Alexandria, VA - The Atlantic States Marine Fisheries Commission has approved Amendment 2 to the Interstate Fishery Management Plan (FMP) for Shad and River Herring (River Herring Management). The Amendment prohibits state waters commercial and recreational fisheries beginning January 1, 2012, unless a state or jurisdiction develops and submits for approval a sustainable management plan by January 1, 2010. The Amendment defines a sustainable fishery as "a commercial and/or recreational fishery that will not diminish the potential future stock reproduction and recruitment." Submitted plans must clearly demonstrate that the state or jurisdiction's river herring fisheries meet this new definition of sustainability through the development of sustainability targets which must be achieved and maintained. The plans are subject to Technical Committee review and Board approval prior to the fishing year beginning January 1, 2012. Proposals to re-open closed fisheries can be submitted annually as part of the annual state compliance report.

 

The Board's action of Amendment 2 was taken in response to widespread concern regarding the decline of river herring stocks. While many populations of blueback herring and alewife, collectively known as river herring, are in decline or remain depressed at stable levels, lack of fishery-dependent and independent data makes it difficult to ascertain the status of river herring stocks coastwide. Between 1985 and 2007, commercial landings of river herring decreased by 97 percent from 13.6 million pounds to 317,000 pounds. In response to declining stocks within their own waters, four states - Massachusetts, Rhode Island, Connecticut, and North Carolina - have closed their river herring fisheries.

 

Amendment 2 requires states to implement fisheries-dependent and independent monitoring programs. In recognition of limited state resources, the required monitoring will be identical to monitoring for American shad, a species closely related to river herring, so that monitoring can be conducted concurrently with current efforts. This monitoring will also assist the river herring stock assessment, which is expected to be completed in 2012. The Amendment also contains recommendations to member states and jurisdictions to conserve, restore, and protect critical river herring habitat.

 

River herring stocks are a multi-jurisdictional resource occurring in rivers and coastal and ocean waters. While oversight of river herring management in state waters lies with the Commission, river herring can be encountered in ocean fisheries beyond the states' jurisdiction. Bycatch of river herring in small mesh fisheries continues to be a significant concern. Preliminary analyses indicate that, in some years, the total bycatch of river herring by the Atlantic herring fleet alone could be equal to the total landings from the entire in-river directed fishery on the East Coast. Based on the Board's request, the Commission will send a letter to the Secretary of Commerce supporting efforts underway by the New England and Mid-Atlantic Fishery Management Councils to effectively monitor bycatch of river herring in small mesh fisheries, and encouraging additional resources to support the cooperative efforts to better manage anadromous fisheries.

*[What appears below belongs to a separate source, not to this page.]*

31.677359], [1.473849, 4.266794, 39.643663], [4.266772, 4.112247, 23.860765], [4.266772, 4.112247, 31.827069], [4.266772, 4.112247, 39.793373], [4.266772, 4.112247, 0.148875], [0.079912, 0.123909, 25.703466], [0.079912, 0.123909, 33.66977], [0.079912, 0.123909, 41.636074], [2.667763, 2.714102, 25.703466], [2.667763, 2.714102, 33.66977], [2.667763, 2.714102, 41.636074], [1.319228, 1.473753, 27.843917], [1.319228, 1.473753, 35.810221], [1.319228, 1.473753, 43.776525], [4.112151, 1.319206, 27.694207], [4.112151, 1.319206, 35.660511], [4.112151, 1.319206, 43.626815], [1.473849, 4.266794, 27.695876], [1.473849, 4.266794, 35.66218], [1.473849, 4.266794, 43.628484], [4.266772, 4.112247, 27.546167], [4.266772, 4.112247, 35.512471], [4.266772, 4.112247, 43.478775], [5.506088, 5.462091, 21.720314], [5.506088, 5.462091, 29.686618], [5.506088, 5.462091, 37.652922], [5.506088, 5.462091, 45.619226], [2.918237, 2.871898, 29.686618], [2.918237, 2.871898, 37.652922], [2.918237, 2.871898, 45.619226], [0.0, 0.0, 23.71189], [0.0, 0.0, 31.678194], [0.0, 0.0, 39.644498], [2.793, 2.793, 23.71189], [2.793, 2.793, 31.678194], [2.793, 2.793, 39.644498], [2.793, 2.793, 0.0], [0.0, 0.0, 27.695042], [0.0, 0.0, 35.661346], [0.0, 0.0, 43.62765], [2.793, 2.793, 27.695042], [2.793, 2.793, 35.661346], [2.793, 2.793, 43.62765], [2.803413, 5.575287, 25.703466], [2.803413, 5.575287, 33.66977], [2.803413, 5.575287, 41.636074], [0.006802, 2.785984, 25.703466], [0.006802, 2.785984, 33.66977], [0.006802, 2.785984, 41.636074], [2.782587, 0.010713, 21.720314], [2.782587, 0.010713, 29.686618], [2.782587, 0.010713, 37.652922], [2.782587, 0.010713, 45.619226], [5.579198, 2.800016, 29.686618], [5.579198, 2.800016, 37.652922], [5.579198, 2.800016, 45.619226]]}, "structure_after_relaxing_A": {"symbols": ["O", "O", "O", "O", "O", "O", "O", "O", "O", "O", "O", "O", "O", "O", "O", "O", "O", "O", "O", "O", "O", "O", "O", "O", "O", "O", "O", "O", "O", "O", "O", "O", "O", "Ti", "Ti", "Ti", "Ti", "Ti", "Ti", "Ti", "Ti", "Ti", "Ti", "Ti", "Ba", "Ba", "Ba", "Sr", "Sr", "Sr", "Ba", "Ba", "Sr", "Sr", "Sr", "O", "O", "O", "O", "O", "O", "O", "O", "O", "O", "O", "O", "O", "O", "O", "O", "O", "O", "O", "O", "O", "O", "O", "O", "O", "O", "O", "O", "O", "O", "O", "O", "O", "O", "O", "O", "O", "O", "O", "Nb", "Nb", "Nb", "Nb", "Nb", "Nb", "Nb", "Nb", "Nb", "Nb", "Nb", "Nb", "Nb", "K", "K", "K", "Ag", "Ag", "Ag", "K", "K", "K", "K", "Ag", "Ag", "Ag"], "cell": [[5.586, 0.0, 0.0], [0.0, 5.586, 0.0], [0.0, 0.0, 47.610802]], "positions": [[1.411824, 1.393414, 47.621914], [1.375028, 1.418006, 7.898141], [1.338604, 1.415225, 15.792495], [4.211375, 1.418339, 7.898585], [4.174951, 1.422274, 15.798473], [1.407675, 4.182769, 47.662267], [1.374625, 4.167661, 7.898007], [1.339386, 4.173873, 15.796962], [4.210972, 4.167994, 7.898451], [4.175622, 4.164372, 15.802222], [0.008859, 5.599876, 1.983641], [0.000126, 5.585773, 9.87287], [0.007586, 5.594715, 17.771858], [2.779547, 2.778375, 1.993256], [2.79262, 2.793185, 9.87287], [2.789109, 2.788637, 17.773834], [1.34104, 1.412132, 3.969449], [1.375028, 1.418006, 11.847599], [1.410255, 1.436261, 19.763259], [4.180261, 1.422201, 3.962404], [4.211375, 1.418339, 11.847155], [4.271897, 1.426707, 19.736569], [1.341812, 4.170346, 3.958314], [1.374625, 4.167661, 11.847733], [1.401327, 4.145248, 19.745884], [4.179499, 4.158753, 3.951766], [4.210972, 4.167994, 11.847289], [4.262485, 4.171066, 19.718503], [5.57693, -0.004626, 5.931683], [5.585874, 0.000227, 13.822018], [2.779779, 2.794771, 5.93091], [2.79338, 2.792815, 13.822018], [2.834599, 2.814466, 21.746815], [-0.076434, -0.000732, -0.01972], [0.0, 0.0, 7.898296], [0.058982, 0.001667, 15.796114], [2.793, 2.793, 7.898296], [2.855206, 2.793169, 15.795931], [0.060892, 0.006759, 3.949008], [0.0, 0.0, 11.847444], [-0.09043, -0.000141, 19.731471], [2.85735, 2.796535, 3.963978], [2.793, 2.793, 11.847444], [2.702014, 2.793901, 19.732961], [2.79103, 5.587752, 2.000232], [2.792958, 5.585923, 9.87287], [2.783139, 5.586562, 17.795741], [-0.001891, 2.794571, 2.00164], [1.8e-05, 2.792976, 9.87287], [-0.01042, 2.79338, 17.764534], [2.80281, 0.000631, 5.933782], [2.793042, 7.7e-05, 13.822018], [5.60735, 2.795888, 5.937278], [5.585982, 2.793024, 13.822018], [5.58089, 2.803394, 21.592422], [1.243223, 1.536894, 23.622062], [1.319228, 1.473753, 31.529318], [1.339245, 1.472124, 39.505433], [4.076786, 1.298621, 23.686007], [4.112151, 1.319206, 31.679028], [4.121673, 1.3079, 39.638675], [4.242002, 1.400712, 0.051281], [1.455819, 4.270159, 23.676266], [1.473849, 4.266794, 31.677359], [1.523973, 4.287481, 39.640609], [4.284587, 4.079101, 23.757615], [4.266772, 4.112247, 31.827069], [4.314183, 4.066352, 39.797721], [4.235448, 4.180746, 0.091533], [0.056786, 0.061616, 25.7105], [0.079912, 0.123909, 33.66977], [0.067109, 0.113559, 41.632339], [2.686138, 2.734963, 25.701046], [2.667763, 2.714102, 33.66977], [2.677232, 2.721362, 41.634409], [1.305902, 1.475491, 27.825498], [1.319228, 1.473753, 35.810221], [1.265348, 1.522161, 43.749358], [4.07369, 1.257815, 27.697037], [4.112151, 1.319206, 35.660511], [4.059517, 1.292708, 43.629133], [1.510988, 4.270468, 27.705505], [1.473849, 4.266794, 35.66218], [1.464589, 4.285648, 43.631279], [4.323986, 4.044162, 27.559181], [4.266772, 4.112247, 35.512471], [4.250575, 4.112984, 43.522987], [5.562517, 5.557585, 21.745629], [5.510196, 5.446029, 29.686277], [5.506088, 5.462091, 37.652922], [5.544074, 5.518279, 45.6332], [2.916315, 2.862773, 29.689688], [2.918237, 2.871898, 37.652922], [2.858492, 2.834931, 45.61199], [0.075364, 0.011482, 23.697979], [0.0, 0.0, 31.678194], [-0.097572, -0.007337, 39.685816], [2.864762, 2.780571, 23.704006], [2.793, 2.793, 31.678194], [2.691951, 2.804077, 39.599581], [2.736048, 2.797496, -0.088445], [-0.008038, 0.120147, 27.700055], [0.0, 0.0, 35.661346], [0.099344, 0.006557, 43.699949], [2.814338, 2.90393, 27.691592], [2.793, 2.793, 35.661346], [2.893726, 2.775412, 43.554094], [2.817851, 5.59195, 25.69428], [2.803413, 5.575287, 33.66977], [2.7987, 5.571433, 41.633257], [0.071972, 2.854408, 25.732305], [0.006802, 2.785984, 33.66977], [0.009092, 2.775753, 41.639806], [2.791689, 0.000626, 21.641715], [2.777052, 0.035571, 29.700212], [2.782587, 0.010713, 37.652922], [2.800429, 0.00157, 45.643639], [5.601872, 2.850274, 29.706033], [5.579198, 2.800016, 37.652922], [5.588454, 2.809685, 45.676374]]}}, "run_times": ["r²SCAN relaxation of a strained layer in the DFT code, 4 runs (20 atoms): 30 to 63 s each on 16 vCPUs (Intel Xeon).", "r²SCAN bands and permittivity of a strained layer in the DFT code, 2 runs (20 atoms): 57 to 293 s each on 16 vCPUs (AMD EPYC, Intel Xeon).", "r²SCAN, HSE06, dielectric-dependent hybrid and spin–orbit levels of a strained layer in the DFT code, 2 runs (20 atoms): 157 to 173 s each on 16 vCPUs (AMD EPYC, Intel Xeon).", "r²SCAN relaxation of the superlattice (120 atoms): 546 s on 16 vCPUs (Intel Xeon)."]}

Additionally, the Commission will request that the Secretary of Commerce take emergency action with regard to implementing the bycatch monitoring measures recently under discussion with New England Council.

 

The Plan will be available by mid-June and can be obtained via the Commission's website at www.asmfc.org under Breaking News or by contacting the Commission at (202) 289-6400. For more information, please contact Kate Taylor, Fishery Management Plan Coordinator, at (202) 289-6400 or at ktaylor@asmfc.org.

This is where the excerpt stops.